> _About this exercise_: Report how many lines in the following entries contain "moment". Nothing else should be given.

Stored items

Within PET-MAD-S 1.6 (machine-learned potential), strontium thioaluminate (I422, no. 97) is found to have a C44 of 26.50 GPa, a Poisson's ratio (Voigt–Reuss–Hill average) of 0.237, a speed of sound (longitudinal, polycrystalline) of 5.256 km/s, a polycrystalline shear wave velocity of 3.084 km/s and a Debye temperature derived from elastic moduli of 354.8 K.
Within DFT-LDA, InSbSe2 (R-3m, no. 166) is found to have a C44 of 42.39 GPa, a Poisson's ratio (Voigt–Reuss–Hill average) of 0.284, a speed of sound (longitudinal, polycrystalline) of 3.559 km/s, a polycrystalline shear wave velocity of 1.956 km/s and a Debye temperature derived from elastic moduli of 218.4 K.
Nb3Ru4In (R-3m) was studied in MACE-MPA-0 (machine-learned potential), where its C44 equals 45.30 GPa, its Poisson's ratio (Voigt–Reuss–Hill average) equals 0.379, its speed of sound (longitudinal, polycrystalline) equals 5.095 km/s, its polycrystalline shear wave velocity equals 2.251 km/s and its Debye temperature derived from elastic moduli equals 299.0 K.
PtTa4Ti5 (P4/mmm, no. 123) was studied in MACE-MPA-0 (machine-learned potential), where its C44 equals 42.82 GPa, its Poisson's ratio (Voigt–Reuss–Hill average) equals 0.411, its speed of sound (longitudinal, polycrystalline) equals 3.951 km/s, its polycrystalline shear wave velocity equals 1.532 km/s and its Debye temperature derived from elastic moduli equals 200.8 K.
TiPtIn (P63/mmc) was studied in PET-MAD-S 1.6 (machine-learned potential), where its C44 equals 22.22 GPa, its Poisson's ratio (Voigt–Reuss–Hill average) equals 0.390, its speed of sound (longitudinal, polycrystalline) equals 4.086 km/s, its polycrystalline shear wave velocity equals 1.735 km/s and its Debye temperature derived from elastic moduli equals 225.8 K.
In5AgCu3 (I-4m2, no. 119) was studied in PET-OMat-S (machine-learned potential), where its C44 equals 16.93 GPa, its Poisson's ratio (Voigt–Reuss–Hill average) equals 0.353, its speed of sound (longitudinal, polycrystalline) equals 3.292 km/s, its polycrystalline shear wave velocity equals 1.569 km/s and its Debye temperature derived from elastic moduli equals 190.6 K.
RhRuTi4 (P4/mmm, no. 123) was studied in SevenNet-0 (machine-learned potential), where its C44 equals 37.90 GPa, its Poisson's ratio (Voigt–Reuss–Hill average) equals 0.400, its speed of sound (longitudinal, polycrystalline) equals 5.695 km/s, its polycrystalline shear wave velocity equals 2.324 km/s and its Debye temperature derived from elastic moduli equals 313.9 K.
Within MACE-MPA-0 (machine-learned potential), Hf2FeCo (P4/mmm) is found to have a C44 of 64.99 GPa, a Poisson's ratio (Voigt–Reuss–Hill average) of 0.289, a speed of sound (longitudinal, polycrystalline) of 4.305 km/s, a polycrystalline shear wave velocity of 2.345 km/s and a Debye temperature derived from elastic moduli of 312.8 K.
RuNi2Pt12 (I4/m, no. 87) was studied in SevenNet-0 (machine-learned potential), where its C44 equals 84.99 GPa, its Poisson's ratio (Voigt–Reuss–Hill average) equals 0.400, its speed of sound (longitudinal, polycrystalline) equals 3.860 km/s, its polycrystalline shear wave velocity equals 1.577 km/s and its Debye temperature derived from elastic moduli equals 215.6 K.
Within CHGNet 0.3.0 (machine-learned potential), AlNiTlF6 (P312, no. 149) is found to have a C44 of 9.35 GPa, a Poisson's ratio (Voigt–Reuss–Hill average) of 0.328, a speed of sound (longitudinal, polycrystalline) of 3.450 km/s, a polycrystalline shear wave velocity of 1.744 km/s and a Debye temperature derived from elastic moduli of 231.2 K.
Within r2SCAN meta-GGA, In4NPAs2 (P-4m2, no. 115) is found to have a C44 of 40.19 GPa, a Poisson's ratio (Voigt–Reuss–Hill average) of 0.308, an empirically estimated Vickers hardness of 4.829 GPa, a speed of sound (longitudinal, polycrystalline) of 4.520 km/s, a polycrystalline shear wave velocity of 2.380 km/s and a Debye temperature derived from elastic moduli of 274.5 K.
Within r2SCAN meta-GGA, MnFe2Al3 (P4/mmm) (remark: doubtful: it relaxed to a cell whose proportions differ from the given one's by over 8%) is found to have a C44 of 43.65 GPa, a largest local spin magnetic moment μ_spin of 3.362 μB and a m_L (most magnetic element) of 0.022 μB.
Nb2HfBaO8 (P-3m1, no. 164) was studied in CHGNet 0.3.0 (machine-learned potential), where its C44 equals 5.22 GPa, its Poisson's ratio (Voigt–Reuss–Hill average) equals 0.403, its speed of sound (longitudinal, polycrystalline) equals 3.447 km/s, its polycrystalline shear wave velocity equals 1.388 km/s and its Debye temperature derived from elastic moduli equals 176.1 K.
Cu4Ag5 (I4/mmm, no. 139) was studied in PET-OMat-S (machine-learned potential), where its C44 equals 46.87 GPa, its Poisson's ratio (Voigt–Reuss–Hill average) equals 0.383, its speed of sound (longitudinal, polycrystalline) equals 3.766 km/s, its polycrystalline shear wave velocity equals 1.641 km/s and its Debye temperature derived from elastic moduli equals 222.9 K.
Within PET-OMat-S (machine-learned potential), Cu3PdMg2 (R-3m, no. 166) is found to have a C44 of 33.65 GPa, a Poisson's ratio (Voigt–Reuss–Hill average) of 0.326, a speed of sound (longitudinal, polycrystalline) of 4.870 km/s, a polycrystalline shear wave velocity of 2.476 km/s and a Debye temperature derived from elastic moduli of 334.4 K.
Cs2AgAuSe2 (P-6m2) was studied in DFT (PBEsol), where its C44 equals 13.63 GPa, its Poisson's ratio (Voigt–Reuss–Hill average) equals 0.299, its speed of sound (longitudinal, polycrystalline) equals 2.922 km/s, its polycrystalline shear wave velocity equals 1.565 km/s and its Debye temperature derived from elastic moduli equals 165.6 K.
Zn2AgHf (Fm-3m, no. 225) was studied in DFT (PBEsol), where its C44 equals 64.08 GPa, its Poisson's ratio (Voigt–Reuss–Hill average) equals 0.349, its speed of sound (longitudinal, polycrystalline) equals 4.054 km/s, its polycrystalline shear wave velocity equals 1.952 km/s and its Debye temperature derived from elastic moduli equals 259.4 K.
Within DFT (PBEsol), SbGaF6 (R-3, no. 148) is found to have a C44 of 36.41 GPa, a Poisson's ratio (Voigt–Reuss–Hill average) of 0.052, a speed of sound (longitudinal, polycrystalline) of 3.167 km/s, a polycrystalline shear wave velocity of 2.177 km/s and a Debye temperature derived from elastic moduli of 288.3 K.
CsCl-type cobalt monoaluminide was studied in r2SCAN meta-GGA, where its C44 equals 163.0 GPa, its Poisson's ratio (Voigt–Reuss–Hill average) equals 0.228, its speed of sound (longitudinal, polycrystalline) equals 7.696 km/s, its polycrystalline shear wave velocity equals 4.571 km/s and its Debye temperature derived from elastic moduli equals 672.4 K. In the lab, CoAl (Pm-3m) shows a Debye temperature of 630 K (calorimetric, adiabatic low-temperature calorimetry).
Cd3Mg2S5 (I-4m2, no. 119) (with the lattice vectors of Mg2Cd3Se5) was studied in CHGNet 0.3.0 (machine-learned potential), where its C44 equals 15.85 GPa, its Poisson's ratio (Voigt–Reuss–Hill average) equals 0.316, its speed of sound (longitudinal, polycrystalline) equals 3.905 km/s, its polycrystalline shear wave velocity equals 2.025 km/s and its Debye temperature derived from elastic moduli equals 219.6 K.
PdK2 (P6/mmm, no. 191) was studied in HSE06 hybrid DFT, where its C44 equals 1.83 GPa.
Sc2Fe6N (P4/mmm, no. 123) was studied in PET-OMat-S (machine-learned potential), where its C44 equals 56.07 GPa, its Poisson's ratio (Voigt–Reuss–Hill average) equals 0.314, its speed of sound (longitudinal, polycrystalline) equals 5.437 km/s, its polycrystalline shear wave velocity equals 2.830 km/s and its Debye temperature derived from elastic moduli equals 409.7 K.
Ga4C2SSe (I-4) was studied in PET-OMat-S+D3(BJ) (machine-learned potential), where its C44 equals 89.06 GPa, its Poisson's ratio (Voigt–Reuss–Hill average) equals 0.239, its speed of sound (longitudinal, polycrystalline) equals 5.977 km/s, its polycrystalline shear wave velocity equals 3.502 km/s and its Debye temperature derived from elastic moduli equals 455.2 K.
ZnY3N (P4/mmm, no. 123) was studied in SevenNet-0 (machine-learned potential), where its C44 equals 20.27 GPa, its Poisson's ratio (Voigt–Reuss–Hill average) equals 0.345, its speed of sound (longitudinal, polycrystalline) equals 4.116 km/s, its polycrystalline shear wave velocity equals 2.002 km/s and its Debye temperature derived from elastic moduli equals 240.7 K.
Within rigid-ion Morse (force field), SrCaO2 (P-3m1) is found to have a C44 of 43.54 GPa, a Poisson's ratio (Voigt–Reuss–Hill average) of 0.282, a speed of sound (longitudinal, polycrystalline) of 5.935 km/s, a polycrystalline shear wave velocity of 3.269 km/s and a Debye temperature derived from elastic moduli of 436.6 K.
Within SevenNet-l3i5 (machine-learned potential), B5SbAs4 (R3m, no. 160) is found to have a C44 of 54.19 GPa, a Poisson's ratio (Voigt–Reuss–Hill average) of 0.276, an empirically estimated Vickers hardness of 9.126 GPa, a speed of sound (longitudinal, polycrystalline) of 6.032 km/s, a polycrystalline shear wave velocity of 3.355 km/s and a Debye temperature derived from elastic moduli of 454.0 K.
TlRhVLi (F-43m, no. 216) was studied in DFT (PBEsol), where its C44 equals 49.50 GPa, its Poisson's ratio (Voigt–Reuss–Hill average) equals 0.379, its speed of sound (longitudinal, polycrystalline) equals 4.329 km/s, its polycrystalline shear wave velocity equals 1.914 km/s and its Debye temperature derived from elastic moduli equals 261.2 K.
LuTlSe2 (R-3m) was studied in PET-OMat-S (machine-learned potential), where its C44 equals 24.24 GPa, its Poisson's ratio (Voigt–Reuss–Hill average) equals 0.258, its speed of sound (longitudinal, polycrystalline) equals 3.045 km/s, its polycrystalline shear wave velocity equals 1.738 km/s and its Debye temperature derived from elastic moduli equals 188.3 K.
Ni2CoMo3Si3 (P3m1, no. 156) was studied in MACE-MPA-0 (machine-learned potential), where its C44 equals 32.39 GPa, its Poisson's ratio (Voigt–Reuss–Hill average) equals 0.416, its speed of sound (longitudinal, polycrystalline) equals 5.572 km/s, its polycrystalline shear wave velocity equals 2.109 km/s and its Debye temperature derived from elastic moduli equals 292.8 K.
Within SevenNet-l3i5 (machine-learned potential), Ca4K2RbCsAs4 (I4mm, no. 107) is found to have a C44 of 6.21 GPa, a Poisson's ratio (Voigt–Reuss–Hill average) of 0.289, a speed of sound (longitudinal, polycrystalline) of 3.157 km/s, a polycrystalline shear wave velocity of 1.718 km/s and a Debye temperature derived from elastic moduli of 173.8 K.
Within MACE-MPA-0 (machine-learned potential), TbNaTe2 (R-3m, no. 166) is found to have a C44 of 14.74 GPa, a Poisson's ratio (Voigt–Reuss–Hill average) of 0.229, a speed of sound (longitudinal, polycrystalline) of 3.017 km/s, a polycrystalline shear wave velocity of 1.789 km/s and a Debye temperature derived from elastic moduli of 184.7 K.
trirutile VTa2O6 was studied in DFT (PBEsol) (remark: not the ground state), where its C44 equals 86.74 GPa, its largest local spin magnetic moment μ_spin equals 1.940 μB, its Poisson's ratio (Voigt–Reuss–Hill average) equals 0.309, its speed of sound (longitudinal, polycrystalline) equals 6.305 km/s, its polycrystalline shear wave velocity equals 3.317 km/s and its Debye temperature derived from elastic moduli equals 491.9 K.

> _Written solution_: 2